■ EXERCISE BRIEF ■
Copy out every line of the data that follows, exactly.

■ AVAILABLE DATA ■

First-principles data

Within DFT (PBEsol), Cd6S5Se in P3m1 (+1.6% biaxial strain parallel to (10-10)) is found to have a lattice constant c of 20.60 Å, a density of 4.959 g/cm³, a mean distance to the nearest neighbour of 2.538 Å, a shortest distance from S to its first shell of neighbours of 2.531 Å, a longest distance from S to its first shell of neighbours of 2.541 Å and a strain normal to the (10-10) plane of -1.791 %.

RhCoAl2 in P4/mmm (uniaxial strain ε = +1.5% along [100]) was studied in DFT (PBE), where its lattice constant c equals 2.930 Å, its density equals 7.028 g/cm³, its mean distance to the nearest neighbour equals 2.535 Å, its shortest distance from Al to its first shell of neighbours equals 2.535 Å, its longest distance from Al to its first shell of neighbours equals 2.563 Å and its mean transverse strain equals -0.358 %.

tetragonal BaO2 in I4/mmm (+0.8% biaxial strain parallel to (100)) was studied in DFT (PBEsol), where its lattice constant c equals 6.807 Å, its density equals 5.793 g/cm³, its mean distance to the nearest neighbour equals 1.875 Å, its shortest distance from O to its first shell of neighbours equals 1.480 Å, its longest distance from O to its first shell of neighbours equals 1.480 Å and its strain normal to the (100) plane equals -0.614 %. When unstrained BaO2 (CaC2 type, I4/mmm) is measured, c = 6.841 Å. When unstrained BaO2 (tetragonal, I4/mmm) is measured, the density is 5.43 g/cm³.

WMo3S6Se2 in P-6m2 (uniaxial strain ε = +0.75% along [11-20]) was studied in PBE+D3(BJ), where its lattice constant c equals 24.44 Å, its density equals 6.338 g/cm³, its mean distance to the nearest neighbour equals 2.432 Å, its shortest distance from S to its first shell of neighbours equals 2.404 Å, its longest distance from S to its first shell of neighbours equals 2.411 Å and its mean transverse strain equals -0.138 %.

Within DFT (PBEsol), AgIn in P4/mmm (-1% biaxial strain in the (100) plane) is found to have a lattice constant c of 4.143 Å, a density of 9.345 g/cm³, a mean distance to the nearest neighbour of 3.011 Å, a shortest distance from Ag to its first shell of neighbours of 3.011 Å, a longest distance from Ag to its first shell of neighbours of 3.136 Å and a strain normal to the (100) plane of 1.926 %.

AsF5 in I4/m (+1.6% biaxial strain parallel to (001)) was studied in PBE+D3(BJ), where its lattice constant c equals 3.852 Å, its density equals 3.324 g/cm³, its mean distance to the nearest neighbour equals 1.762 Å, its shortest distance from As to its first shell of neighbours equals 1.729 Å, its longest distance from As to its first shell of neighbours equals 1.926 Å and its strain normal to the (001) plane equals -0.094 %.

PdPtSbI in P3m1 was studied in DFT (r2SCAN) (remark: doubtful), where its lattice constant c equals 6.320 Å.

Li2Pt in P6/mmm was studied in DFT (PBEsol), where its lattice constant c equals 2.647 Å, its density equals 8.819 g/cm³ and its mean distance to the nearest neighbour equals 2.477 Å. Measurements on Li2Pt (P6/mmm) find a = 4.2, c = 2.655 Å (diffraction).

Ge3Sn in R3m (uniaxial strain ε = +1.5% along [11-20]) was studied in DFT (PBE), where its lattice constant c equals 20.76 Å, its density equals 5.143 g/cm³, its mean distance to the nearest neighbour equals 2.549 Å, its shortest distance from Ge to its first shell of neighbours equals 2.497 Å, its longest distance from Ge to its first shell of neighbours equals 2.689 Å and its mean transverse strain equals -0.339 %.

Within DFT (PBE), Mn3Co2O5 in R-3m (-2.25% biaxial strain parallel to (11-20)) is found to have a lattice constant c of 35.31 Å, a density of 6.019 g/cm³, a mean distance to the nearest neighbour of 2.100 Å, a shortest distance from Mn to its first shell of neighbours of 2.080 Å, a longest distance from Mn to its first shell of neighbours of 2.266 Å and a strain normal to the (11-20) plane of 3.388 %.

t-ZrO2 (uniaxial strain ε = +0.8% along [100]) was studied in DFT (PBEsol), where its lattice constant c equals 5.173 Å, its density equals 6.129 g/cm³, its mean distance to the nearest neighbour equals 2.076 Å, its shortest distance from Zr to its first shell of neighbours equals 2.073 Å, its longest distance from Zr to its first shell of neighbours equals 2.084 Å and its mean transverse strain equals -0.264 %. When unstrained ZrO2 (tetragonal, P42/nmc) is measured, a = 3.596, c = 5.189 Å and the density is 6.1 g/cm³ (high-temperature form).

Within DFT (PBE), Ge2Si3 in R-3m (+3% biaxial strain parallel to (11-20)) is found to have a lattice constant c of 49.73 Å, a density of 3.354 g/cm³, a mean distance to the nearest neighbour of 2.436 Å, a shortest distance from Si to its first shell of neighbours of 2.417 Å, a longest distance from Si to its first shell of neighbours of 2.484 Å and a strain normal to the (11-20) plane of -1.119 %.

■ TASK ANSWER ■
First-principles data

Within DFT (PBEsol), Cd6S5Se in P3m1 (+1.6% biaxial strain parallel to (10-10)) is found to have a lattice constant c of 20.60 Å, a density of 4.959 g/cm³, a mean distance to the nearest neighbour of 2.538 Å, a shortest distance from S to its first shell of neighbours of 2.531 Å, a longest distance from S to its first shell of neighbours of 2.541 Å and a strain normal to the (10-10) plane of -1.791 %.

RhCoAl2 in P4/mmm (uniaxial strain ε = +1.5% along [100]) was studied in DFT (PBE), where its lattice constant c equals 2.930 Å, its density equals 7.028 g/cm³, its mean distance to the nearest neighbour equals 2.535 Å, its shortest distance from Al to its first shell of neighbours equals 2.535 Å, its longest distance from Al to its first shell of neighbours equals 2.563 Å and its mean transverse strain equals -0.358 %.

tetragonal BaO2 in I4/mmm (+0.8% biaxial strain parallel to (100)) was studied in DFT (PBEsol), where its lattice constant c equals 6.807 Å, its density equals 5.793 g/cm³, its mean distance to the nearest neighbour equals 1.875 Å, its shortest distance from O to its first shell of neighbours equals 1.480 Å, its longest distance from O to its first shell of neighbours equals 1.480 Å and its strain normal to the (100) plane equals -0.614 %. When unstrained BaO2 (CaC2 type, I4/mmm) is measured, c = 6.841 Å. When unstrained BaO2 (tetragonal, I4/mmm) is measured, the density is 5.43 g/cm³.

WMo3S6Se2 in P-6m2 (uniaxial strain ε = +0.75% along [11-20]) was studied in PBE+D3(BJ), where its lattice constant c equals 24.44 Å, its density equals 6.338 g/cm³, its mean distance to the nearest neighbour equals 2.432 Å, its shortest distance from S to its first shell of neighbours equals 2.404 Å, its longest distance from S to its first shell of neighbours equals 2.411 Å and its mean transverse strain equals -0.138 %.

Within DFT (PBEsol), AgIn in P4/mmm (-1% biaxial strain in the (100) plane) is found to have a lattice constant c of 4.143 Å, a density of 9.345 g/cm³, a mean distance to the nearest neighbour of 3.011 Å, a shortest distance from Ag to its first shell of neighbours of 3.011 Å, a longest distance from Ag to its first shell of neighbours of 3.136 Å and a strain normal to the (100) plane of 1.926 %.

AsF5 in I4/m (+1.6% biaxial strain parallel to (001)) was studied in PBE+D3(BJ), where its lattice constant c equals 3.852 Å, its density equals 3.324 g/cm³, its mean distance to the nearest neighbour equals 1.762 Å, its shortest distance from As to its first shell of neighbours equals 1.729 Å, its longest distance from As to its first shell of neighbours equals 1.926 Å and its strain normal to the (001) plane equals -0.094 %.

PdPtSbI in P3m1 was studied in DFT (r2SCAN) (remark: doubtful), where its lattice constant c equals 6.320 Å.

Li2Pt in P6/mmm was studied in DFT (PBEsol), where its lattice constant c equals 2.647 Å, its density equals 8.819 g/cm³ and its mean distance to the nearest neighbour equals 2.477 Å. Measurements on Li2Pt (P6/mmm) find a = 4.2, c = 2.655 Å (diffraction).

Ge3Sn in R3m (uniaxial strain ε = +1.5% along [11-20]) was studied in DFT (PBE), where its lattice constant c equals 20.76 Å, its density equals 5.143 g/cm³, its mean distance to the nearest neighbour equals 2.549 Å, its shortest distance from Ge to its first shell of neighbours equals 2.497 Å, its longest distance from Ge to its first shell of neighbours equals 2.689 Å and its mean transverse strain equals -0.339 %.

Within DFT (PBE), Mn3Co2O5 in R-3m (-2.25% biaxial strain parallel to (11-20)) is found to have a lattice constant c of 35.31 Å, a density of 6.019 g/cm³, a mean distance to the nearest neighbour of 2.100 Å, a shortest distance from Mn to its first shell of neighbours of 2.080 Å, a longest distance from Mn to its first shell of neighbours of 2.266 Å and a strain normal to the (11-20) plane of 3.388 %.

t-ZrO2 (uniaxial strain ε = +0.8% along [100]) was studied in DFT (PBEsol), where its lattice constant c equals 5.173 Å, its density equals 6.129 g/cm³, its mean distance to the nearest neighbour equals 2.076 Å, its shortest distance from Zr to its first shell of neighbours equals 2.073 Å, its longest distance from Zr to its first shell of neighbours equals 2.084 Å and its mean transverse strain equals -0.264 %. When unstrained ZrO2 (tetragonal, P42/nmc) is measured, a = 3.596, c = 5.189 Å and the density is 6.1 g/cm³ (high-temperature form).

Within DFT (PBE), Ge2Si3 in R-3m (+3% biaxial strain parallel to (11-20)) is found to have a lattice constant c of 49.73 Å, a density of 3.354 g/cm³, a mean distance to the nearest neighbour of 2.436 Å, a shortest distance from Si to its first shell of neighbours of 2.417 Å, a longest distance from Si to its first shell of neighbours of 2.484 Å and a strain normal to the (11-20) plane of -1.119 %.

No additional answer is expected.